Mar 9, 2013

f Comment

[SOLVED] Fixing Errors Importing MySQL Records into Lucene Apache Solr!

Amazon Are you new to Apache Solr, a popular open source search engine written in Java based on Lucene? If so are you trying to import records from a MySQL database? If so did you encounter any errors doing so while following Solr's official tutorial at http://lucene.apache.org/solr/4_1_0/tutorial.html? If so you've come to the right place. Read on to see what errors I've encountered and managed to fix.

I installed solr-4.1.0 Windows software at D:\software\ on my PC which is running Windows 7.
While following http://lucene.apache.org/solr/4_1_0/tutorial.html I successfully go to D:\software\solr-4.1.0\example\ and start Jetty via 'java -jar start.jar'. Everything is fine until I hit the line:

Import records from a database using the Data Import Handler (DIH).
Because my records are stored in a database I need to import them from my database. I click on the link http://wiki.apache.org/solr/DataImportHandler and everything is fine until I hit this line:

The Handler has to be registered in the solrconfig.xml as follows.
They don't tell you where solrconfig.xml is. They don't tell you what the file is about.

When you go to http://localhost:8983/solr/dataimport you see a big "404 Not Found" error! Don't worry. I'll walk you through EXACTLY how to fix this error. Read on!
In D:\software\solr-4.1.0\example\README.txt I read this text:

If you make a copy of this example server and wish to use the ExtractingRequestHandler (SolrCell), DataImportHandler (DIH), UIMA, the clustering component, or any other modules in "contrib", you will need to copy the required jars or update the paths to those jars in your solrconfig.xml.
Digging further I figured out the solution all by myself. Surprisingly Google did NOT help this time.

Edit solrconfig.xml to Import Dataimport Handler Jars
The reason that you are getting "404 Not Found" at http://localhost:8983/solr/dataimport is you haven't told Jetty how to handle request that begins with /dataimport. Let's solve this problem.

_ _ _ _

Task to carry out »
According to the blog post on importing MySQL records into Solr, which command is used to start Jetty?

Exercise data »
_ _ _ _

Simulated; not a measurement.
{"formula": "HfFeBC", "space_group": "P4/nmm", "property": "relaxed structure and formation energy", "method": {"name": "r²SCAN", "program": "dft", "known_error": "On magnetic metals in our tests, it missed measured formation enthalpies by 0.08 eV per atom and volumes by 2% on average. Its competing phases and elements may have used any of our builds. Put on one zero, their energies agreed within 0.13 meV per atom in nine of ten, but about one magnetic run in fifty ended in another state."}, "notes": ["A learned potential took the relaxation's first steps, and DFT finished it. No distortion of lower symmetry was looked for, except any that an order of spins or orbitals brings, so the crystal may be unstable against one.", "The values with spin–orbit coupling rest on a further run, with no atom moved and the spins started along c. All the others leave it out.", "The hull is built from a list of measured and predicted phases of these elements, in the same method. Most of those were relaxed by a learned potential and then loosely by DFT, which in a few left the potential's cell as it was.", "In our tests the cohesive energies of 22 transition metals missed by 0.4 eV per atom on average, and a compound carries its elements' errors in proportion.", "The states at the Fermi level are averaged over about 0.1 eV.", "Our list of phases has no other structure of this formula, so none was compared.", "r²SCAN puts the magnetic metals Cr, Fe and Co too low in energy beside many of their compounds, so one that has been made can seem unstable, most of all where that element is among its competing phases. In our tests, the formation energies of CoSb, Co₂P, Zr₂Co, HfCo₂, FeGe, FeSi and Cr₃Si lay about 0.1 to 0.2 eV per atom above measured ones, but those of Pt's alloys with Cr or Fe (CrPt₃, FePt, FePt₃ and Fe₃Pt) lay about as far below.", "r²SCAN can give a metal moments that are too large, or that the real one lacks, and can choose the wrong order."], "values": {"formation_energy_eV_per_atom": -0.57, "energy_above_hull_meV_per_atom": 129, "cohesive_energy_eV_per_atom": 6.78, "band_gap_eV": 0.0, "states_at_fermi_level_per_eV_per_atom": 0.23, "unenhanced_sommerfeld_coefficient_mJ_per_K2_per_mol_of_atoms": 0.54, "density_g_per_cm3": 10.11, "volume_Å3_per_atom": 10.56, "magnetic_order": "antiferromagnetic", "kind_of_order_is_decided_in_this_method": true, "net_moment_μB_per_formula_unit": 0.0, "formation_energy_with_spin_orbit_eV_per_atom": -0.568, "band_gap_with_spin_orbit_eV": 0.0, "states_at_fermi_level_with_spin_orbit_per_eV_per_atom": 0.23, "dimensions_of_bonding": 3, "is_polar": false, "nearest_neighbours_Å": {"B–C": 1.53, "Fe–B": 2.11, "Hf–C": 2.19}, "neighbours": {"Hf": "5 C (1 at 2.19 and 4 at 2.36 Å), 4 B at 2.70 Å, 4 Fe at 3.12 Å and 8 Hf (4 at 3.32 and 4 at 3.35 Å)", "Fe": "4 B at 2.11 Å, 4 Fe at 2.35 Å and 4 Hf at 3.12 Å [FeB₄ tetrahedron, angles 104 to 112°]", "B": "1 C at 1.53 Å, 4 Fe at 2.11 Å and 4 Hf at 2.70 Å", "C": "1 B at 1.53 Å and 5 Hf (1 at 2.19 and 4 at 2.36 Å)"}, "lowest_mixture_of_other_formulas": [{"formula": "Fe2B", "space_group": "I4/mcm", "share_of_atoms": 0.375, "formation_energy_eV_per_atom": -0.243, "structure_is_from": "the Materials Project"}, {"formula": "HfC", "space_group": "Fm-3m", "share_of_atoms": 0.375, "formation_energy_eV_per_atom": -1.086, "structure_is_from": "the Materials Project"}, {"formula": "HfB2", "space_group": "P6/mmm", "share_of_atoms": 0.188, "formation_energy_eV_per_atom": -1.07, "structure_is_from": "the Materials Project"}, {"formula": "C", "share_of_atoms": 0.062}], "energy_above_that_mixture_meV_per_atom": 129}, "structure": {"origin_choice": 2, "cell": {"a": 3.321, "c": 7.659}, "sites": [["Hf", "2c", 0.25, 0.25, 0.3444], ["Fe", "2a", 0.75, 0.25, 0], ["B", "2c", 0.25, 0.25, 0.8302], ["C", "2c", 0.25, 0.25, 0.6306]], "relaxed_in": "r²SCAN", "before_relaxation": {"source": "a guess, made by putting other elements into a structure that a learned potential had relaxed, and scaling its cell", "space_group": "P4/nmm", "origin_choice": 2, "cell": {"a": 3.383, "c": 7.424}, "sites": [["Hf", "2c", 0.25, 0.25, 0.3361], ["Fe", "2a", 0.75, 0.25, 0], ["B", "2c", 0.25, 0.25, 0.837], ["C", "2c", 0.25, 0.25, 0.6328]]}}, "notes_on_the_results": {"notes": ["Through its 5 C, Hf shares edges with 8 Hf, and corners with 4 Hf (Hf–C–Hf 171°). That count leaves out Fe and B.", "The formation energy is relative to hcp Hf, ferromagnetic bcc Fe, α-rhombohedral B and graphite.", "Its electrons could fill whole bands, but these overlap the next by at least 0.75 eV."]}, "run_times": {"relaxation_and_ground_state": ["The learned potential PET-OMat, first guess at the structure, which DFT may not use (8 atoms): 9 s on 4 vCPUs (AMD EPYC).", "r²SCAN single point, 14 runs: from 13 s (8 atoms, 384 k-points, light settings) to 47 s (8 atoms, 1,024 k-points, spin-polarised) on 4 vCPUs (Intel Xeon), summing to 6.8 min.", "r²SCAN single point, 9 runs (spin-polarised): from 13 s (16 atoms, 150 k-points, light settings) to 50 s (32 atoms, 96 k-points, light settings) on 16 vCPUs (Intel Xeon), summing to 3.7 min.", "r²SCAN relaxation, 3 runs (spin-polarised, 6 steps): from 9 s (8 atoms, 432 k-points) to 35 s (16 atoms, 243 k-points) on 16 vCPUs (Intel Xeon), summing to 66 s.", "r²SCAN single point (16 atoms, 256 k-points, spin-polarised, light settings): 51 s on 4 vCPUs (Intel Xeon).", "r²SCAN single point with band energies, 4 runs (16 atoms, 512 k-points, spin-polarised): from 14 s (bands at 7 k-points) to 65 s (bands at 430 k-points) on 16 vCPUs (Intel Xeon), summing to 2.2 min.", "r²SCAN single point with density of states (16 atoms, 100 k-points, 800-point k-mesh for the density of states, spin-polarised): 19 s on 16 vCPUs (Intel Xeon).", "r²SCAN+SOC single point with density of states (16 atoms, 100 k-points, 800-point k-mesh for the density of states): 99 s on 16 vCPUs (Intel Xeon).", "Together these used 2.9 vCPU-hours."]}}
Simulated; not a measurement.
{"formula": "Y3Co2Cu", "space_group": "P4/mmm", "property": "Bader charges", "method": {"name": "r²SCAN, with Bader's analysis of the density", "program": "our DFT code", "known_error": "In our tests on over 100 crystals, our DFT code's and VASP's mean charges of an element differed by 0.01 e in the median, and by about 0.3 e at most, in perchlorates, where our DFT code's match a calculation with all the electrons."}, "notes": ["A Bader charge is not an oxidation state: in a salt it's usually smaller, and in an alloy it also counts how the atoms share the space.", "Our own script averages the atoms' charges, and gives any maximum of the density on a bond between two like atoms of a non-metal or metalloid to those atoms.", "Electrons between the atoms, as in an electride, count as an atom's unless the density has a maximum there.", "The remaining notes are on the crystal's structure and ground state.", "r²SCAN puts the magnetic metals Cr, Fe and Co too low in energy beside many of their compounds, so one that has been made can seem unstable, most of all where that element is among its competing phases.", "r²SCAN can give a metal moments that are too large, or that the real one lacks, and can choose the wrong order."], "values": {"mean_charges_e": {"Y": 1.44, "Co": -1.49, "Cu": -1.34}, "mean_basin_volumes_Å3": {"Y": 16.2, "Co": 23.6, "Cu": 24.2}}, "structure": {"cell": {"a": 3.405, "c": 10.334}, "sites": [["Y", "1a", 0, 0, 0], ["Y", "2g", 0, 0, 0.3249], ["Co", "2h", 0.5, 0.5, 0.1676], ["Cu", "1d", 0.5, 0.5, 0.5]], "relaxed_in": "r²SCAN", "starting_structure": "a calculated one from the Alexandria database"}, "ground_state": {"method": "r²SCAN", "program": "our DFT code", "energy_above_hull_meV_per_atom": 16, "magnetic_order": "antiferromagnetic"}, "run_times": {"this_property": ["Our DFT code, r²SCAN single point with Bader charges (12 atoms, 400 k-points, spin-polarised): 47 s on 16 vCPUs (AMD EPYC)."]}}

_ _ _ _

Result for this task »
Jetty is started with the command "java -jar start.jar".